The SEC is seeking to have all four return allegedly ill-gotten gains with interest and pay civil monetary penalties, and to have Gibson and Harra barred from serving as corporate officers or directors. In a related action, the U.S. Attorney’s Office for the District of Delaware has announced criminal charges against Rakowski and North.

FINRA Censures Merrill Lynch and Clearing, Fines Both

Merrill Lynch, Pierce, Fenner & Smith Inc. and Merrill Lynch Professional Clearing Corp. were both censured by FINRA and fined in separate actions.

Merrill Lynch, Pierce, Fenner & Smith was censured and fined $100,000 after FINRA found that it failed to send required regulatory disclosures and notices in connection with the opening of approximately 12,989 firm accounts. Separately, it was censured and fined $115,000 on FINRA findings that for settlement dates between September 15, 2010, and February 29, 2012, the firm failed to report short interest positions; during the same period, underreported its short interest positions; and failed to report one position at all on June 29, 2012.

In the first instance, the firm found that its new account-opening platform failed to send packages with required business continuity plan disclosures, privacy pledges, payment for order flow disclosures, and affiliate marketing notices, to customers opening new college savings, education savings and individual investor accounts.

Despite having tested the platform before implementation, and despite subsequent systems testing, the firm failed to discover that it never activated a mechanism on the platform to deliver the packages.

FINRA also found that for almost a year, the firm failed to collect employer addresses for 345,789 customer accounts.

In the second instance, FINRA found that the firm’s supervisory system did not provide for supervision reasonably designed to achieve compliance.

The firm neither admitted nor denied the findings, but consented to the sanctions.

Merrill Lynch Professional Clearing Corp. was censured and fined $57,500 after FINRA found that for settlement dates between March 31, 2011, and February 28, 2013, the firm inaccurately reported short interest positions.
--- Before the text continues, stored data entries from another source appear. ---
Calculated properties

Compound & Space group & Method & Result & lab value \\
\hline
NaAgPb₂Cl₆ & R3 & r2SCAN+rVV10 & mass density 4.54 g cm⁻³; formation energy ΔEcp relative to the most competing phases 60 meV/atom; cohesive energy per atom 3.20 eV atom⁻¹ & - \\
Zn₂(TeO₃)Cl₂ & P2₁/c & r2SCAN+D4 & mass density 4.06 g cm⁻³; formation energy ΔEcp relative to the most competing phases 7 meV/atom & - \\
ZrBrCl & C2/m & DFT-r2SCAN & mass density 4.50 g cm⁻³; formation energy ΔEcp relative to the most competing phases 15 meV/atom; cohesive energy per atom 4.49 eV atom⁻¹ & - \\
NaBiS₂ & R-3m & DFT-r2SCAN & mass density 5.15 g cm⁻³; formation energy ΔEcp relative to the most competing phases -95 meV/atom; cohesive energy per atom 3.20 eV atom⁻¹ & - \\
BaZnTiO4 & Cc & DFT-r2SCAN & mass density 4.57 g cm⁻³; cohesive energy per atom 5.63 eV atom⁻¹ & - \\
YbAg₂Si₂ & I4/mmm & DFT-r2SCAN & mass density 8.00 g cm⁻³; formation energy ΔEcp relative to the most competing phases -4 meV/atom; cohesive energy per atom 3.78 eV atom⁻¹; DOS at EF 0.46 per eV per atom & - \\
ZnGa2Se4 & P21/m & r2SCAN+rVV10 & mass density 5.30 g cm⁻³; cohesive energy per atom 3.33 eV atom⁻¹ & ZnGa2Se4 (phase not stated): density 5.21 g/cm³ (structure assignment uncertain) \\
Ba₂SbTe₂F₃ & Aem2 & rev-vdW-DF2 & mass density 5.49 g cm⁻³; formation energy ΔEcp relative to the most competing phases 27 meV/atom & - \\
Cu₂GeS₃ & Cmc2₁ & DFT-r2SCAN & mass density 4.48 g cm⁻³; formation energy ΔEcp relative to the most competing phases 16 meV/atom; cohesive energy per atom 3.82 eV atom⁻¹ & Cu2GeS3 (high-temperature, F-43m): density 4.45 g/cm³ \\
CaNi₂Si₂ & I4/mmm & DFT-PBEsol & mass density 4.76 g cm⁻³; DOS at EF 0.56 per eV per atom & - \\
SrAu & Pm-3m & DFT-r2SCAN & mass density 8.59 g cm⁻³; formation energy ΔEcp relative to the most competing phases 57 meV/atom; DOS at EF 0.69 per eV per atom & - \\
Li₄CaSn₄Te₇ & P2₁/m & r2SCAN+rVV10 & mass density 5.23 g cm⁻³; formation energy ΔEcp relative to the most competing phases 19 meV/atom; cohesive energy per atom 3.31 eV atom⁻¹ & - \\
RbCuS & Pnma & r2SCAN+rVV10 & mass density 3.15 g cm⁻³; formation energy ΔEcp relative to the most competing phases 29 meV/atom; cohesive energy per atom 3.51 eV atom⁻¹ & - \\
BiTeI & Pnma & r2SCAN+rVV10 & mass density 6.92 g cm⁻³; formation energy ΔEcp relative to the most competing phases 34 meV/atom; cohesive energy per atom 2.54 eV atom⁻¹ & BiTeI (P3m1): density 6.91 g/cm³ \\
La2CBr & R-3m & DFT-r2SCAN & mass density 6.12 g cm⁻³; formation energy ΔEcp relative to the most competing phases -22 meV/atom; cohesive energy per atom 5.31 eV atom⁻¹; DOS at EF 0.44 per eV per atom & - \\
SnRe₂O₉ & C2/c & DFT-r2SCAN & mass density 5.54 g cm⁻³; formation energy ΔEcp relative to the most competing phases 33 meV/atom; cohesive energy per atom 5.32 eV atom⁻¹ & - \\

FINRA also found that the firm’s supervisory system did not provide for supervision reasonably designed to achieve compliance.

Again, the firm neither admitted nor denied the findings, but consented to the sanctions.

First New York Securities Censured, Fined $400,000 by FINRA

FINRA censured First New York Securities and fined the firm $400,000, as well as requiring it to review and revise policies, procedures, and internal controls relating to detecting and preventing insider trading by its registered representatives.

According to the agency, while the firm’s WSPs included a policy statement prohibiting insider trading, and required random reviews by the firm’s CCO of trading activity in the firm’s proprietary accounts, the procedures didn’t describe what those reviews should look for.

In addition, they failed to say whether all trading accounts would be subject to a monthly random review or whether the sampling of trading was limited to only some of the firm’s accounts. They also provided no guidance on “look back” reviews of trading in the case of market moving events, including the identification of red flags indicative of possible insider trading, and red flags did not result in reviews.

In addition to failing to treat a trader’s relationship with a consultant as a red flag that should have resulted in more detailed communications reviews, the firm was also cited by FINRA for other failures, including in its supervisory system and written supervisory procedures, surrounding the issue.

The firm neither admitted nor denied the findings, but consented to the sanctions.